Get ’em while their hot!

14 COMMENTS

  1. Wasn’t all of the art printed in a design/comics magazine several years ago? It didn’t have any word balloons, but the interview attached had the tone of, “See? The art exists! I don’t know why people keep saying it was destroyed.”

  2. According to the Wikipedia entry on BIG NUMBERS, ten pages of Sienkiewicz’s art for issue #3 were published in 1999, in the magazine Submedia.

  3. OH.MY.WORD! This is awesome! I’m such a Sienkiewicz fan, and his computer stuff just doesn’t do any justice to his older work. Amazing! This guy is LUCKY! (and now, so am I!) Thanks!

  4. I have grayscale or color versions of maybe 75% of these pages, and had been working on a reconstruction of the issue here and there. This is a fantastic find!

    For the record it was the art for issue 4 that was destroyed by Columbia. Most of the pages for issue 3 were put up for sale a few years back.

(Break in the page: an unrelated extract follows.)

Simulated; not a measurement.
{"series": "Core levels of the products of the adsorption of aldehydes and ketones on amorphous Si₃N₄ with 4.3 NH₂ and 4.3 NH per nm²", "what_changes": "the groups on the carbonyl", "about": "These values are gathered from the members' own records, and the series may have further members that aren't given here. A pair of members is compared in the methods that have both. The methods disagree on it if two put it in opposite orders, each by more than any stated margin, and it's otherwise too close to tell if one is within that margin. Signs are counted likewise. A percentage is null where the mean size is within the margin. Agreement between methods doesn't show that they're right.", "quantities": [{"quantity": "O 1s binding energy from the clean face's vacuum level, in eV", "methods_and_checks": ["Plane-wave PAW DFT in VASP 6.6.1, as the difference of total energies with and without a core hole, corrected on a surface for the hole's periodic images. Each functional takes the same structure, which r²SCAN+rVV10 in our DFT code relaxed, mostly from a learned potential's proposal. Each element's binding energies are tied to one measured line, so the functionals' agreement on their size shows little, and it's their changes between members that test them. A member with unlike atoms of an element gives the sort that its note names. Outside metals each face has its own zero, its vacuum level, so a change of binding energy between faces includes that of their potentials, and spectra wouldn't show it as it stands. Members can differ in their site and coverage, and their own records have the known errors."], "members": [{"member": "MeCHO", "note": "1s of O in C2H4O, bonded to C, and to Si of the surface; its sort is unchecked against measurements", "r²SCAN": 535.35, "HSE06": 535.33, "PBEsol": 535.44}, {"member": "butanal", "note": "1s of O in C4H8O, bonded to C, and to Si of the surface; its sort is unchecked against measurements", "r²SCAN": 535.31, "HSE06": 535.28, "PBEsol": 535.4}, {"member": "benzaldehyde", "note": "1s of O in C7H6O, bonded to C, and to Si of the surface; its sort is unchecked against measurements", "r²SCAN": 536.52, "HSE06": 536.51, "PBEsol": 536.56}], "agreement": {"margin": 0.1, "all methods": {"on_each_member's_sign": {"agree": 3, "disagree": 0}, "on_each_pair's_order": {"agree": 2, "disagree": 0, "too_close_to_tell": 1}}, "HSE06 against r²SCAN": {"on_each_member's_sign": {"agree": 3, "disagree": 0}, "on_each_pair's_order": {"agree": 2, "disagree": 0, "too_close_to_tell": 1}, "mean_difference": -0.02, "mean_absolute_difference_as_percent_of_the_mean_size": 0.0, "mean_absolute_difference_in_changes_between_members_as_percent_of_their_mean_size": 1.7}, "PBEsol against r²SCAN": {"on_each_member's_sign": {"agree": 3, "disagree": 0}, "on_each_pair's_order": {"agree": 2, "disagree": 0, "too_close_to_tell": 1}, "mean_difference": 0.0733, "mean_absolute_difference_as_percent_of_the_mean_size": 0.0, "mean_absolute_difference_in_changes_between_members_as_percent_of_their_mean_size": 4.1}}}, {"quantity": "shift of the named atom's line from the free molecule's, in eV", "methods_and_checks": ["Plane-wave PAW DFT in VASP 6.6.1, as the difference of total energies with and without a core hole, corrected on a surface for the hole's periodic images. Each functional takes the same structure, which r²SCAN+rVV10 in our DFT code relaxed, mostly from a learned potential's proposal. Each element's binding energies are tied to one measured line, so the functionals' agreement on their size shows little, and it's their changes between members that test them. A member with unlike atoms of an element gives the sort that its note names. Outside metals each face has its own zero, its vacuum level, so a change of binding energy between faces includes that of their potentials, and spectra wouldn't show it as it stands. Members can differ in their site and coverage, and their own records have the known errors."], "members": [{"member": "MeCHO", "note": "1s of O in C2H4O, bonded to C, and to Si of the surface; counted from free MeCHO's O bonded to C; its sort is unchecked against measurements", "r²SCAN": -3.1, "HSE06": -3.13, "PBEsol": -3.12}, {"member": "butanal", "note": "1s of O in C4H8O, bonded to C, and to Si of the surface; counted from free butanal's O bonded to C; its sort is unchecked against measurements", "r²SCAN": -2.89, "HSE06": -2.92, "PBEsol": -2.89}, {"member": "benzaldehyde", "note": "1s of O in C7H6O, bonded to C, and to Si of the surface; counted from free benzaldehyde's O bonded to C; its sort is unchecked against measurements", "r²SCAN": -0.88, "HSE06": -0.89, "PBEsol": -0.93}], "agreement": {"margin": 0.1, "all methods": {"on_each_member's_sign": {"agree": 3, "disagree": 0}, "on_each_pair's_order": {"agree": 3, "disagree": 0}}, "HSE06 against r²SCAN": {"on_each_member's_sign": {"agree": 3, "disagree": 0}, "on_each_pair's_order": {"agree": 3, "disagree": 0}, "mean_difference": -0.0233, "mean_absolute_difference_as_percent_of_the_mean_size": 1.0, "mean_absolute_difference_in_changes_between_members_as_percent_of_their_mean_size": 0.9}, "PBEsol against r²SCAN": {"on_each_member's_sign": {"agree": 3, "disagree": 0}, "on_each_pair's_order": {"agree": 3, "disagree": 0}, "mean_difference": -0.0233, "mean_absolute_difference_as_percent_of_the_mean_size": 1.0, "mean_absolute_difference_in_changes_between_members_as_percent_of_their_mean_size": 2.3}}}, {"quantity": "C 1s binding energy from the clean face's vacuum level, in eV", "methods_and_checks": ["Plane-wave PAW DFT in VASP 6.6.1, as the difference of total energies with and without a core hole, corrected on a surface for the hole's periodic images. Each functional takes the same structure, which r²SCAN+rVV10 in our DFT code relaxed, mostly from a learned potential's proposal. Each element's binding energies are tied to one measured line, so the functionals' agreement on their size shows little, and it's their changes between members that test them. A member with unlike atoms of an element gives the sort that its note names. Outside metals each face has its own zero, its vacuum level, so a change of binding energy between faces includes that of their potentials, and spectra wouldn't show it as it stands. Members can differ in their site and coverage, and their own records have the known errors."], "members": [{"member": "MeCHO", "note": "1s of C in C2H4O, bonded to H, O and C, and to N of the surface; its sort is unchecked against measurements", "r²SCAN": 291.08, "HSE06": 291.16, "PBEsol": 291.06}, {"member": "butanal", "note": "1s of C in C4H8O, bonded to H, O and C, and to N of the surface; its sort is unchecked against measurements", "r²SCAN": 290.94, "HSE06": 291.02, "PBEsol": 290.92}, {"member": "benzaldehyde", "note": "1s of C in C7H6O, bonded to H, O and C, and to N of the surface; its sort is unchecked against measurements", "r²SCAN": 291.93, "HSE06": 292.03, "PBEsol": 291.84}], "agreement": {"margin": 0.1, "all methods": {"on_each_member's_sign": {"agree": 3, "disagree": 0}, "on_each_pair's_order": {"agree": 3, "disagree": 0}}, "HSE06 against r²SCAN": {"on_each_member's_sign": {"agree": 3, "disagree": 0}, "on_each_pair's_order": {"agree": 3, "disagree": 0}, "mean_difference": 0.0867, "mean_absolute_difference_as_percent_of_the_mean_size": 0.0, "mean_absolute_difference_in_changes_between_members_as_percent_of_their_mean_size": 2.0}, "PBEsol against r²SCAN": {"on_each_member's_sign": {"agree": 3, "disagree": 0}, "on_each_pair's_order": {"agree": 3, "disagree": 0}, "mean_difference": -0.0433, "mean_absolute_difference_as_percent_of_the_mean_size": 0.0, "mean_absolute_difference_in_changes_between_members_as_percent_of_their_mean_size": 7.1}}}, {"quantity": "shift from the substrate's own line, of a surface atom that the species has changed, in eV", "methods_and_checks": ["Plane-wave PAW DFT in VASP 6.6.1, as the difference of total energies with and without a core hole, corrected on a surface for the hole's periodic images. Each functional takes the same structure, which r²SCAN+rVV10 in our DFT code relaxed, mostly from a learned potential's proposal. Each element's binding energies are tied to one measured line, so the functionals' agreement on their size shows little, and it's their changes between members that test them. A member with unlike atoms of an element gives the sort that its note names. Outside metals each face has its own zero, its vacuum level, so a change of binding energy between faces includes that of their potentials, and spectra wouldn't show it as it stands. Members can differ in their site and coverage, and their own records have the known errors."], "members": [{"member": "MeCHO", "note": "2p3/2 of surface Si bonded to 3 N, and to O of the species; its sort is unchecked against measurements", "r²SCAN": 0.0, "HSE06": 0.0, "PBEsol": 0.0}, {"member": "butanal", "note": "2p3/2 of surface Si bonded to 3 N, and to O of the species; its sort is unchecked against measurements", "r²SCAN": -0.02, "HSE06": -0.02, "PBEsol": -0.01}, {"member": "benzaldehyde", "note": "2p3/2 of surface Si bonded to 3 N, and to O of the species; its sort is unchecked against measurements", "r²SCAN": 0.22, "HSE06": 0.22, "PBEsol": 0.19}], "agreement": {"margin": 0.1, "all methods": {"on_each_member's_sign": {"agree": 1, "disagree": 0, "too_close_to_tell": 2}, "on_each_pair's_order": {"agree": 2, "disagree": 0, "too_close_to_tell": 1}}, "HSE06 against r²SCAN": {"on_each_member's_sign": {"agree": 1, "disagree": 0, "too_close_to_tell": 2}, "on_each_pair's_order": {"agree": 2, "disagree": 0, "too_close_to_tell": 1}, "mean_difference": 0.0, "mean_absolute_difference_as_percent_of_the_mean_size": null, "mean_absolute_difference_in_changes_between_members_as_percent_of_their_mean_size": 0.0}, "PBEsol against r²SCAN": {"on_each_member's_sign": {"agree": 1, "disagree": 0, "too_close_to_tell": 2}, "on_each_pair's_order": {"agree": 2, "disagree": 0, "too_close_to_tell": 1}, "mean_difference": -0.00667, "mean_absolute_difference_as_percent_of_the_mean_size": null, "mean_absolute_difference_in_changes_between_members_as_percent_of_their_mean_size": 16.7}}}]}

sticking on Si(001) and Ge(001), with zero-point terms added and the lowest of our mechanisms for each, r²SCAN+rVV10 was off by 0.35 eV on average (132% of their mean size), and too low in each. On the same structures the error was 0.32 eV (121%) in HSE06-D3(BJ), 0.25 eV (94%) in rev-vdW-DF2, 0.24 eV (88%) in RPBE. Of 4 differences over 0.3 eV between those cases, r²SCAN+rVV10 had the right sign in 4, and was off by 0.14 eV (30%) on average. An apparent activation energy of sticking is only a rough measure of the saddle's energy from the gas. RPBE has no dispersion term, so can put a state that dispersion binds, as it does a large adsorbed molecule, far too high. The methods' agreement is therefore also counted without it. A value “on a cluster” is a hybrid's on the slab, corrected to the named method on a cluster that is cut from it, and so isn't independent of that hybrid's."}, {"for": ["none"], "about": "Plane-wave PAW DFT on slabs in the DFT code, with no zero-point terms. A learned potential proposed the structures, r²SCAN+rVV10 converged them, and any other method is a single point on those. This sort of step missed our check against measurements. Against 5 measured activation energies of hydrides' and HCl's sticking on Si(001) and Ge(001), with zero-point terms added and the lowest of our mechanisms for each, r²SCAN+rVV10 was off by 0.35 eV on average (132% of their mean size), and too low in each. On the same structures the error was 0.32 eV (121%) in HSE06-D3(BJ), 0.25 eV (94%) in rev-vdW-DF2, 0.24 eV (88%) in RPBE. Of 4 differences over 0.3 eV between those cases, r²SCAN+rVV10 had the right sign in 4, and was off by 0.14 eV (30%) on average. An apparent activation energy of sticking is only a rough measure of the saddle's energy from the gas. RPBE has no dispersion term, so can put a state that dispersion binds, as it does a large adsorbed molecule, far too high. The methods' agreement is therefore also counted without it."}], "members": [{"member": "H", "r²SCAN+rVV10": 0.03, "CCSD(T) on a cluster": 0.17, "HSE06-D3(BJ)": 0.15, "rev-vdW-DF2": 0.2, "RPBE": 0.6, "ωB97M-V": 0.19}, {"member": "none", "note": "Its own record lists a doubt.", "r²SCAN+rVV10": 0.08, "HSE06-D3(BJ)": 0.22, "rev-vdW-DF2": 0.27, "RPBE": 0.69}], "agreement": {"margin": 0.03, "all methods but CCSD(T) on a cluster and RPBE": {"on_each_member's_sign": {"agree": 1, "disagree": 0, "too_close_to_tell": 1}, "on_each_pair's_order": {"agree": 1, "disagree": 0}}, "all methods": {"on_each_member's_sign": {"agree": 1, "disagree": 0, "too_close_to_tell": 1}, "on_each_pair's_order": {"agree": 1, "disagree": 0}}, "HSE06-D3(BJ) against r²SCAN+rVV10": {"on_each_member's_sign": {"agree": 1, "disagree": 0, "too_close_to_tell": 1}, "on_each_pair's_order": {"agree": 1, "disagree": 0}, "mean_difference": 0.13, "mean_absolute_difference_as_percent_of_the_mean_size": 236.4, "mean_absolute_difference_in_changes_between_members_as_percent_of_their_mean_size": 40.0}, "rev-vdW-DF2 against r²SCAN+rVV10": {"on_each_member's_sign": {"agree": 1, "disagree": 0, "too_close_to_tell": 1}, "on_each_pair's_order": {"agree": 1, "disagree": 0}, "mean_difference": 0.18, "mean_absolute_difference_as_percent_of_the_mean_size": 327.3, "mean_absolute_difference_in_changes_between_members_as_percent_of_their_mean_size": 40.0}, "RPBE against r²SCAN+rVV10": {"on_each_member's_sign": {"agree": 1, "disagree": 0, "too_close_to_tell": 1}, "on_each_pair's_order": {"agree": 1, "disagree": 0}, "mean_difference": 0.59, "mean_absolute_difference_as_percent_of_the_mean_size": 1072.7, "mean_absolute_difference_in_changes_between_members_as_percent_of_their_mean_size": 80.0}}}, {"quantity": "the adsorption energy, in eV", "methods_and_checks": [{"for": ["H"], "about": "Plane-wave PAW DFT on slabs in the DFT code, with no zero-point terms. A learned potential proposed the structures, r²SCAN+rVV10 converged them, and any other method is a single point on those. This sort of step missed our check against measurements. Against 5 measured activation energies of hydrides' and HCl's sticking on Si(001) and Ge(001), with zero-point terms added and the lowest of our mechanisms for each, r²SCAN+rVV10 was off by 0.35 eV on average (132% of their mean size), and too low in each. On the same structures the error was 0.32 eV (121%) in HSE06-D3(BJ), 0.25 eV (94%) in rev-vdW-DF2, 0.24 eV (88%) in RPBE. Of 4 differences over 0.3 eV between those cases, r²SCAN+rVV10 had the right sign in 4, and was off by 0.14 eV (30%) on average. An apparent activation energy of sticking is only a rough measure of the saddle's energy from the gas. RPBE has no dispersion term, so can put a state that dispersion binds, as it does a large adsorbed molecule, far too high. The methods' agreement is therefore also counted without it. A value “on a cluster” is a hybrid's on the slab, corrected to the named method on a cluster that is cut from it, and so isn't independent of that hybrid's."}, {"for": ["none"], "about": "Plane-wave PAW DFT on slabs in the DFT code, with no zero-point terms. A learned potential proposed the structures, r²SCAN+rVV10 converged them, and any other method is a single point on those. This sort of step missed our check against measurements. Against 5 measured activation energies of hydrides' and HCl's sticking on Si(001) and Ge(001), with zero-point terms added and the lowest of our mechanisms for each, r²SCAN+rVV10 was off by 0.35 eV on average (132% of their mean size), and too low in each. On the same structures the error was 0.32 eV (121%) in HSE06-D3(BJ), 0.25 eV (94%) in rev-vdW-DF2, 0.24 eV (88%) in RPBE. Of 4 differences over 0.3 eV between those cases, r²SCAN+rVV10 had the right sign in 4, and was off by 0.14 eV (30%) on average. An apparent activation energy of sticking is only a rough measure of the saddle's energy from the gas. RPBE has no dispersion term, so can put a state that dispersion binds, as it does a large adsorbed molecule, far too high. The methods' agreement is therefore also counted without it."}], "members": [{"member": "H", "r²SCAN+rVV10": -1.16, "CCSD(T) on a cluster": -1.14, "HSE06-D3(BJ)": -1.16, "rev-vdW-DF2": -1.02, "RPBE": -0.68, "ωB97M-V": -1.23}, {"member": "none", "note": "Its own record lists a doubt.", "r²SCAN+rVV10": -1.62, "HSE06-D3(BJ)": -1.62, "rev-vdW-DF2": -1.43, "RPBE": -1.04}], "agreement": {"margin": 0.03, "all methods but CCSD(T) on a cluster and RPBE": {"on_each_member's_sign": {"agree": 2, "disagree": 0}, "on_each_pair's_order": {"agree": 1, "disagree": 0}}, "all methods": {"on_each_member's_sign": {"agree": 2, "disagree": 0}, "on_each_pair's_order": {"agree": 1, "disagree": 0}}, "HSE06-D3(BJ) against r²SCAN+rVV10": {"on_each_member's_sign": {"agree": 2, "disagree": 0}, "on_each_pair's_order": {"agree": 1, "disagree": 0}, "mean_difference": 0.0, "mean_absolute_difference_as_percent_of_the_mean_size": 0.0, "mean_absolute_difference_in_changes_between_members_as_percent_of_their_mean_size": 0.0}, "rev-vdW-DF2 against r²SCAN+rVV10": {"on_each_member's_sign": {"agree": 2, "disagree": 0}, "on_each_pair's_order": {"agree": 1, "disagree": 0}, "mean_difference": 0.165, "mean_absolute_difference_as_percent_of_the_mean_size": 11.9, "mean_absolute_difference_in_changes_between_members_as_percent_of_their_mean_size": 10.9}, "RPBE against r²SCAN+rVV10": {"on_each_member's_sign": {"agree": 2, "disagree": 0}, "on_each_pair's_order": {"agree": 1, "disagree": 0}, "mean_difference": 0.53, "mean_absolute_difference_as_percent_of_the_mean_size": 38.1, "mean_absolute_difference_in_changes_between_members_as_percent_of_their_mean_size": 21.7}}}, {"quantity": "the reaction energy, in eV", "methods_and_checks": [{"for": ["H"], "about": "Plane-wave PAW DFT on slabs in the DFT code, with no zero-point terms. A learned potential proposed the structures, r²SCAN+rVV10 converged them, and any other method is a single point on those. This sort of step missed our check against measurements. Against 5 measured activation energies of hydrides' and HCl's sticking on Si(001) and Ge(001), with zero-point terms added and the lowest of our mechanisms for each, r²SCAN+rVV10 was off by 0.35 eV on average (132% of their mean size), and too low in each. On the same structures the error was 0.32 eV (121%) in HSE06-D3(BJ), 0.25 eV (94%) in rev-vdW-DF2, 0.24 eV (88%) in RPBE. Of 4 differences over 0.3 eV between those cases, r²SCAN+rVV10 had the right sign in 4, and was off by 0.14 eV (30%) on average. An apparent activation energy of sticking is only a rough measure of the saddle's energy from the gas. RPBE has no dispersion term, so can put a state that dispersion binds, as it does a large adsorbed molecule, far too high. The methods' agreement is therefore also counted without it. A value “on a cluster” is a hybrid's on the slab, corrected to the named method on a cluster that is cut from it, and so isn't independent of that hybrid's."}, {"for": ["none"], "about": "Plane-wave PAW DFT on slabs in the DFT code, with no zero-point terms. A learned potential proposed the structures, r²SCAN+rVV10 converged them, and any other method is a single point on those. This sort of step missed our check against measurements. Against 5 measured activation energies of hydrides' and HCl's sticking on Si(001) and Ge(001), with zero-point terms added and the lowest of our mechanisms for each, r²SCAN+rVV10 was off by 0.35 eV on average (132% of their mean size), and too low in each. On the same structures the error was 0.32 eV (121%) in HSE06-D3(BJ), 0.25 eV (94%) in rev-vdW-DF2, 0.24 eV (88%) in RPBE. Of 4 differences over 0.3 eV between those cases, r²SCAN+rVV10 had the right sign in 4, and was off by 0.14 eV (30%) on average. An apparent activation energy of sticking is only a rough measure of the saddle's energy from the gas. RPBE has no dispersion term, so can put a state that dispersion binds, as it does a large adsorbed molecule, far too high. The methods' agreement is therefore also counted without it."}], "members": [{"member": "H", "r²SCAN+rVV10": -1.25, "CCSD(T) on a cluster": -1.28, "HSE06-D3(BJ)": -1.19, "rev-vdW-DF2": -0.93, "RPBE": -0.61, "ωB97M-V": -1.34}, {"member": "none", "note": "Its own record lists a doubt.", "r²SCAN+rVV10": -1.09, "HSE06-D3(BJ)": -1.0, "rev-vdW-DF2": -0.76, "RPBE": -0.41}], "agreement": {"margin": 0.03, "all methods but CCSD(T) on a cluster and RPBE": {"on_each_member's_sign": {"agree": 2, "disagree": 0}, "on_each_pair's_order": {"agree": 1, "disagree": 0}}, "all methods": {"on_each_member's_sign": {"agree": 2, "disagree": 0}, "on_each_pair's_order": {"agree": 1, "disagree": 0}}, "HSE06-D3(BJ) against r²SCAN+rVV10": {"on_each_member's_sign": {"agree": 2, "disagree": 0}, "on_each_pair's_order": {"agree": 1, "disagree": 0}, "mean_difference": 0.075, "mean_absolute_difference_as_percent_of_the_mean_size": 6.4, "mean_absolute_difference_in_changes_between_members_as_percent_of_their_mean_size": 18.8}, "rev-vdW-DF2 against r²SCAN+rVV10": {"on_each_member's_sign": {"agree": 2, "disagree": 0}, "on_each_pair's_order": {"agree": 1, "disagree": 0}, "mean_difference": 0.325, "mean_absolute_difference_as_percent_of_the_mean_size": 27.8, "mean_absolute_difference_in_changes_between_members_as_percent_of_their_mean_size": 6.3}, "RPBE against r²SCAN+rVV10": {"on_each_member's_sign": {"agree": 2, "disagree": 0}, "on_each_pair's_order": {"agree": 1, "disagree": 0}, "mean_difference": 0.66, "mean_absolute_difference_as_percent_of_the_mean_size": 56.4, "mean_absolute_difference_in_changes_between_members_as_percent_of_their_mean_size": 25.0}}}]}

  5. Yes, 12 issues was the intention.

    Moore got as far as the script for issue 5 when the “Columbia Incident” went down.
    Somewhere out there is the script to issue 4 which I’d dearly love to see!

    There was an attempt to resurrect the project as a television series back around 2000 or so, but nothing ever came of it.

  6. What happened next depends on who you ask. What all agree on is that Columbia also withdrew from drawing the book, perhaps after destroying an entire issue’s worth of art.

    >>

    The Black Swan did it.

  7. “Fanboy glee” describes my feelings perfectly!

    That was so beautiful! With all its messy imperfections, nevertheless, this was like a gift!